A copper-catalyzed coupling of Grignard or organozinc nucleophiles with chloroynamides, formed in situ from 1,2-dichloroenamides, provides a broad range of ynamides. The reaction is readily scaled and overcomes typical limitations in ynamide synthesis such as the use of ureas, carbamates, and bulky or aromatic amide derivatives.
S. J. Mansfield, R. C. Smith, J. R. J. Yong, O. L. Garry, E. A. Anderson, Org. Lett., 2019, 21, 2918-2922.

Various substituted phenols are ethynylated at the ortho position with silylated chloroethyne in the presence of a catalytic amount of GaCl3 and lithium phenoxide. The lithium salt is essential for the catalysis, and addition of 2,6-di(tert-butyl)-4-methylpyridine inhibits desilylation and hydration of the products. The mechanism is discussed.
K. Kobayahi, M. Arisawa, M. Yamaguchi, J. Am. Chem. Soc., 2002, 124, 8528-8529.

(PPh3)2CuBH4 catalyzes a convenient, efficient, and inexpensive palladium-free Sonogashira cross-coupling of o-iodoanilines with terminal alkynes under an air atmosphere to provide 2-ethynylaniline derivatives in very good yield. Notable features of the approach include good functional group tolerance and scalability.
X. Chen, X.-Y. Zhou, Synthesis, 2023, 55, 1213-1220.
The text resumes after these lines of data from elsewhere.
Relaxed structures: ScInN2

Films of ScInN2 with (010) faces were cut to different thicknesses. Each has the bulk's composition, and bare surfaces. Indices refer to the conventional cell of the ordered crystal (C2/m). On the cubic axes of the simpler crystal in which Sc and In aren't told apart, (010) is of the type {110}. The in-plane lattice was held at the bulk's, and all atoms relaxed.

The (010) surface of ScInN2 (C2/m), 4.9 Å film, relaxed in PBE (VASP):
24
Lattice="5.6393 0 0 -1.7391 10.6814 0 0 0 16.2702" pbc="T T F"
In 4.751 1.316 6.433
In -0.851 9.365 6.433
N 0.975 2.665 6.536
N -0.87 5.341 6.537
N 2.925 8.016 6.536
Sc 2.975 4.054 6.636
Sc 0.926 6.628 6.636
N 2.82 0 6.678
N 0 0 8.135
Sc 1.828 1.342 8.135
N 3.563 2.79 8.135
In 0.064 3.973 8.135
N 1.95 5.341 8.135
In 3.836 6.708 8.135
N 0.337 7.892 8.135
Sc 2.072 9.34 8.135
N 2.82 0 9.592
Sc 2.975 4.054 9.635
Sc 0.926 6.628 9.635
N 0.975 2.665 9.734
N -0.87 5.341 9.733
N 2.925 8.016 9.734
In 4.751 1.316 9.837
In -0.851 9.365 9.837

The (010) surface of ScInN2 (C2/m), 6.5 Å film, relaxed in PBE (VASP):
32
Lattice="5.6393 0 0 -1.7391 10.6814 0 0 0 17.9053" pbc="T T F"
N -0.87 5.341 6.438
In 4.701 1.312 6.595
N 0.963 2.57 6.557
Sc 2.957 4.044 6.633
Sc 0.944 6.638 6.633
N 2.937 8.112 6.557
In -0.801 9.37 6.595
N 2.82 0 6.728
In 0.057 4.004 7.935
N 1.95 5.341 7.931
In 3.844 6.677 7.935
Sc 1.837 1.356 8.03
N 3.653 2.727 8.026
N 0.247 7.954 8.026
Sc 2.063 9.326 8.03
N 0 0 8.208
N -0.87 5.341 9.697
N 1.116 2.614 9.88
Sc 2.932 3.985 9.875
Sc 0.968 6.696 9.875
N 2.784 8.068 9.88
N 2.82 0 9.974
In 4.713 1.337 9.971
In -0.813 9.345 9.971
N 1.95 5.341 11.177
Sc 1.813 1.297 11.272
N 3.807 2.771 11.349
In 0.069 4.029 11.31
In 3.832 6.652 11.31
N 0.093 7.91 11.349
Sc 2.087 9.384 11.272
N 0 0 11.468

The (010) surface of ScInN2 (C2/m), 8.2 Å film, relaxed in PBE (VASP):
40
Lattice="5.6393 0 0 -1.7391 10.6814 0 0 0 19.5404" pbc="T T F"
In 4.733 1.335 6.472
N -0.87 5.341 6.518
In -0.833 9.346 6.472
N 0.989 2.633 6.555
N 2.912 8.048 6.555
N 2.82 0 6.666
Sc 2.945 4.038 6.676
Sc 0.955 6.644 6.676
In 0.054 3.995 8.046
In 3.846 6.687 8.046
N 0 0 8.113
Sc 1.838 1.316 8.064
N 3.622 2.737 8.102
N 1.95 5.341 8.082
N 0.279 7.945 8.102
Sc 2.063 9.365 8.064
N 2.82 0 9.77
In 4.68 1.347 9.77
N 0.974 2.664 9.77
Sc 2.858 3.991 9.77
N -0.87 5.341 9.77
Sc 1.042 6.691 9.77
N 2.926 8.018 9.77
In -0.779 9.335 9.77
N 0 0 11.427
N 3.622 2.737 11.438
N 0.279 7.945 11.438
Sc 1.838 1.316 11.476
In 0.054 3.995 11.494
N 1.95 5.341 11.458
In 3.846 6.687 11.494
Sc 2.063 9.365 11.476
N 2.82 0 12.874
Sc 2.945 4.038 12.864
Sc 0.955 6.644 12.864
N 0.989 2.633 12.986
N -0.87 5.341 13.022
N 2.912 8.048 12.986
In 4.733 1.335 13.069
In -0.833 9.346 13.069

A carbenoid Fritsch-Buttenberg-Wiechell (FBW) rearrangement of a substituted dibromoolefinic precursor is used to generate a lithium acetylide, and subsequent trapping with carbon-based electrophiles provides a wide range of di- and triynes. The lithium acetylide formed from the FBW reaction can also undergo transmetalation to provide zinc, copper, tin, or platinum acetylides.
T. Luu, Y. Morisaki, N. Cunningham, R. R. Tykwinski, J. Org. Chem., 2007, 72, 9622-9629.